## TASK INSTRUCTIONS
Print all of the data exactly, with no line missing.

## DATA SEGMENT

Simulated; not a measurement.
{"formula": "Mg2Pd2In", "space_group": "R-3m", "property": "plasma frequency and Fermi velocity", "method": {"name": "r²SCAN", "program": "The DFT code and BoltzTraP2 26.3.1", "known_error": "In our tests on 28 metals, its plasma frequencies missed the measured ones by 13% in the median and were mostly too high, most of all in the magnets Fe and FeSn, at 1.7 and 2.6 times the measured."}, "notes": ["BoltzTraP2 interpolated the bands from 264 irreducible k-points. The sums over the Fermi surface are at 300 K, without spin–orbit coupling. The plasma frequency is Drude's, unscreened. All electrons are taken to have one mean free path λ, which isn't calculated. Correlations that make electrons heavier are left out."], "values": {"plasma_frequency_eV": 6.85, "rms_fermi_velocity_1e5_m_per_s": 9.65, "resistivity_times_mean_free_path_1e-16_ohm_m2": 10.5, "lowest_plasma_frequency_eV": 5.39, "highest_plasma_frequency_eV": 7.47, "resistivity_times_mean_free_path_along_best_axis_1e-16_ohm_m2": 9.2, "resistivity_times_mean_free_path_along_worst_axis_1e-16_ohm_m2": 14.8}, "structure": {"cell": {"a": 4.529, "c": 14.614}, "sites": [["Mg", "6c", 0, 0, 0.2142], ["Pd", "6c", 0, 0, 0.4031], ["In", "3a", 0, 0, 0]], "relaxed_in": "r²SCAN", "starting_structure": "a calculated one from the Alexandria database"}, "ground_state": {"method": "r²SCAN", "program": "dft", "energy_above_hull_meV_per_atom": 28, "magnetic_order": "none"}, "notes_on_the_results": {"notes": ["The plasma frequency is 7.47 eV in the ab plane and 5.39 along c, with a root mean square of 6.85. On their own k-mesh, these sums have 0.33 states per eV and atom at the Fermi level.", "The resistivity times λ is 9.20 × 10⁻¹⁶ Ω m² in the ab plane and 14.8 along c, with a harmonic mean of 10.5."]}, "run_times": {"this_property": ["r²SCAN single point with band energies, 3 runs (5 atoms, 675 k-points): from 9 s (bands at 94 k-points) to 15 s (bands at 320 k-points) on 4 vCPUs (AMD EPYC), summing to 38 s.", "BoltzTraP2, band interpolation and Boltzmann transport, 2 runs (5 atoms, 3 bands): 10 s (94 irreducible k-points) and 10 s (264 irreducible k-points) on 4 vCPUs (AMD EPYC).", "Together these used 3.9 vCPU-minutes."]}}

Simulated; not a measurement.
{"formula": "KCrP2S7", "space_group": "C2", "property": "magnetic ground state among collinear orders", "method": {"name": "r²SCAN", "program": "dft", "known_error": "On insulators without a U in our tests, it told rightly whether a magnet has a net moment or is an antiferromagnet in 124 of 135, missed measured ordered moments by 0.4 μB on average, and gave an order to 9 of 22 that really have none. Its competing phases and elements may have used one too. Put on one zero, their energies agreed within 0.13 meV per atom in nine of ten, but about one magnetic run in fifty ended in another state."}, "notes": ["The moments are spins alone, and a site's is that within a sphere whose radius is about 0.4 of its atom's shortest bond."], "caution": "Some of these results are doubtful; see the notes after them.", "values": {"magnetic_order": "antiferromagnetic", "kind_of_order_is_decided_in_this_method": true, "net_moment_μB_per_formula_unit": 0.0, "site_moments_μB": {"Cr": [2.72, -2.72]}, "list_of_orders": [{"order": "the ground state's order (spins opposed in none of the Cr–Cr pairs at 6.41 Å and all at 6.47 Å)", "energy_meV_per_magnetic_atom": -6.0}, {"order": "spins opposed in all of the Cr–Cr pairs at 6.41 Å and all at 6.47 Å", "energy_meV_per_magnetic_atom": -5.6}, {"order": "spins opposed in none of the Cr–Cr pairs at 6.41 Å and half at 6.47 Å", "energy_meV_per_magnetic_atom": -3.9}, {"order": "spins opposed in all of the Cr–Cr pairs at 6.41 Å and half at 6.47 Å", "energy_meV_per_magnetic_atom": -3.4}, {"order": "parallel spins", "energy_meV_per_magnetic_atom": 0}]}, "structure": {"cell": {"a": 8.581, "b": 9.698, "c": 6.406, "beta": 97.12}, "sites": [["K", "2a", 0, 0, 0], ["Cr", "2b", 0, 0.3949, 0.5], ["P", "4c", 0.2028, 0.7406, 0.5777], ["S", "2b", 0, 0.8685, 0.5], ["S", "4c", 0.1476, 0.5666, 0.7236], ["S", "4c", 0.1629, 0.3664, 0.2215], ["S", "4c", 0.1794, 0.2249, 0.6754]], "relaxed_in": "r²SCAN", "starting_structure": "a measured one from the Crystallography Open Database"}, "ground_state": {"method": "r²SCAN", "program": "dft", "energy_above_hull_meV_per_atom": 0}, "notes_on_the_results": {"notes": ["By their coarse meshes of k-points, the list's energies can be several meV off.", "Spins are parallel out to 6.41 Å, and opposed in all of the Cr–Cr pairs at 6.47 Å and in none at 8.58 Å. The spins form alternating (010) layers, 4.8 Å apart. With its spins parallel, the net moment is 3.00 μB per formula unit, which counts the spin outside the spheres too.", "This is the lowest state found from seven collinear starts. The list's distances and energies, per Cr, are from rougher runs with fewer k-points, on the structure relaxed from parallel spins. With the full k-points, and relaxed only where that promised a gain, this state lies 6.0 meV per Cr below parallel spins. Relaxing this order promised next to no gain, so its structure is the one to which the parallel start relaxed. The list leaves out further states, from +0.4 up.", "Without a U, the gap in r²SCAN of a compound with moments on an open d shell can be several times too narrow."]}}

## RESPONSE BOX
Simulated; not a measurement.
{"formula": "Mg2Pd2In", "space_group": "R-3m", "property": "plasma frequency and Fermi velocity", "method": {"name": "r²SCAN", "program": "The DFT code and BoltzTraP2 26.3.1", "known_error": "In our tests on 28 metals, its plasma frequencies missed the measured ones by 13% in the median and were mostly too high, most of all in the magnets Fe and FeSn, at 1.7 and 2.6 times the measured."}, "notes": ["BoltzTraP2 interpolated the bands from 264 irreducible k-points. The sums over the Fermi surface are at 300 K, without spin–orbit coupling. The plasma frequency is Drude's, unscreened. All electrons are taken to have one mean free path λ, which isn't calculated. Correlations that make electrons heavier are left out."], "values": {"plasma_frequency_eV": 6.85, "rms_fermi_velocity_1e5_m_per_s": 9.65, "resistivity_times_mean_free_path_1e-16_ohm_m2": 10.5, "lowest_plasma_frequency_eV": 5.39, "highest_plasma_frequency_eV": 7.47, "resistivity_times_mean_free_path_along_best_axis_1e-16_ohm_m2": 9.2, "resistivity_times_mean_free_path_along_worst_axis_1e-16_ohm_m2": 14.8}, "structure": {"cell": {"a": 4.529, "c": 14.614}, "sites": [["Mg", "6c", 0, 0, 0.2142], ["Pd", "6c", 0, 0, 0.4031], ["In", "3a", 0, 0, 0]], "relaxed_in": "r²SCAN", "starting_structure": "a calculated one from the Alexandria database"}, "ground_state": {"method": "r²SCAN", "program": "dft", "energy_above_hull_meV_per_atom": 28, "magnetic_order": "none"}, "notes_on_the_results": {"notes": ["The plasma frequency is 7.47 eV in the ab plane and 5.39 along c, with a root mean square of 6.85. On their own k-mesh, these sums have 0.33 states per eV and atom at the Fermi level.", "The resistivity times λ is 9.20 × 10⁻¹⁶ Ω m² in the ab plane and 14.8 along c, with a harmonic mean of 10.5."]}, "run_times": {"this_property": ["r²SCAN single point with band energies, 3 runs (5 atoms, 675 k-points): from 9 s (bands at 94 k-points) to 15 s (bands at 320 k-points) on 4 vCPUs (AMD EPYC), summing to 38 s.", "BoltzTraP2, band interpolation and Boltzmann transport, 2 runs (5 atoms, 3 bands): 10 s (94 irreducible k-points) and 10 s (264 irreducible k-points) on 4 vCPUs (AMD EPYC).", "Together these used 3.9 vCPU-minutes."]}}

Simulated; not a measurement.
{"formula": "KCrP2S7", "space_group": "C2", "property": "magnetic ground state among collinear orders", "method": {"name": "r²SCAN", "program": "dft", "known_error": "On insulators without a U in our tests, it told rightly whether a magnet has a net moment or is an antiferromagnet in 124 of 135, missed measured ordered moments by 0.4 μB on average, and gave an order to 9 of 22 that really have none. Its competing phases and elements may have used one too. Put on one zero, their energies agreed within 0.13 meV per atom in nine of ten, but about one magnetic run in fifty ended in another state."}, "notes": ["The moments are spins alone, and a site's is that within a sphere whose radius is about 0.4 of its atom's shortest bond."], "caution": "Some of these results are doubtful; see the notes after them.", "values": {"magnetic_order": "antiferromagnetic", "kind_of_order_is_decided_in_this_method": true, "net_moment_μB_per_formula_unit": 0.0, "site_moments_μB": {"Cr": [2.72, -2.72]}, "list_of_orders": [{"order": "the ground state's order (spins opposed in none of the Cr–Cr pairs at 6.41 Å and all at 6.47 Å)", "energy_meV_per_magnetic_atom": -6.0}, {"order": "spins opposed in all of the Cr–Cr pairs at 6.41 Å and all at 6.47 Å", "energy_meV_per_magnetic_atom": -5.6}, {"order": "spins opposed in none of the Cr–Cr pairs at 6.41 Å and half at 6.47 Å", "energy_meV_per_magnetic_atom": -3.9}, {"order": "spins opposed in all of the Cr–Cr pairs at 6.41 Å and half at 6.47 Å", "energy_meV_per_magnetic_atom": -3.4}, {"order": "parallel spins", "energy_meV_per_magnetic_atom": 0}]}, "structure": {"cell": {"a": 8.581, "b": 9.698, "c": 6.406, "beta": 97.12}, "sites": [["K", "2a", 0, 0, 0], ["Cr", "2b", 0, 0.3949, 0.5], ["P", "4c", 0.2028, 0.7406, 0.5777], ["S", "2b", 0, 0.8685, 0.5], ["S", "4c", 0.1476, 0.5666, 0.7236], ["S", "4c", 0.1629, 0.3664, 0.2215], ["S", "4c", 0.1794, 0.2249, 0.6754]], "relaxed_in": "r²SCAN", "starting_structure": "a measured one from the Crystallography Open Database"}, "ground_state": {"method": "r²SCAN", "program": "dft", "energy_above_hull_meV_per_atom": 0}, "notes_on_the_results": {"notes": ["By their coarse meshes of k-points, the list's energies can be several meV off.", "Spins are parallel out to 6.41 Å, and opposed in all of the Cr–Cr pairs at 6.47 Å and in none at 8.58 Å. The spins form alternating (010) layers, 4.8 Å apart. With its spins parallel, the net moment is 3.00 μB per formula unit, which counts the spin outside the spheres too.", "This is the lowest state found from seven collinear starts. The list's distances and energies, per Cr, are from rougher runs with fewer k-points, on the structure relaxed from parallel spins. With the full k-points, and relaxed only where that promised a gain, this state lies 6.0 meV per Cr below parallel spins. Relaxing this order promised next to no gain, so its structure is the one to which the parallel start relaxed. The list leaves out further states, from +0.4 up.", "Without a U, the gap in r²SCAN of a compound with moments on an open d shell can be several times too narrow."]}}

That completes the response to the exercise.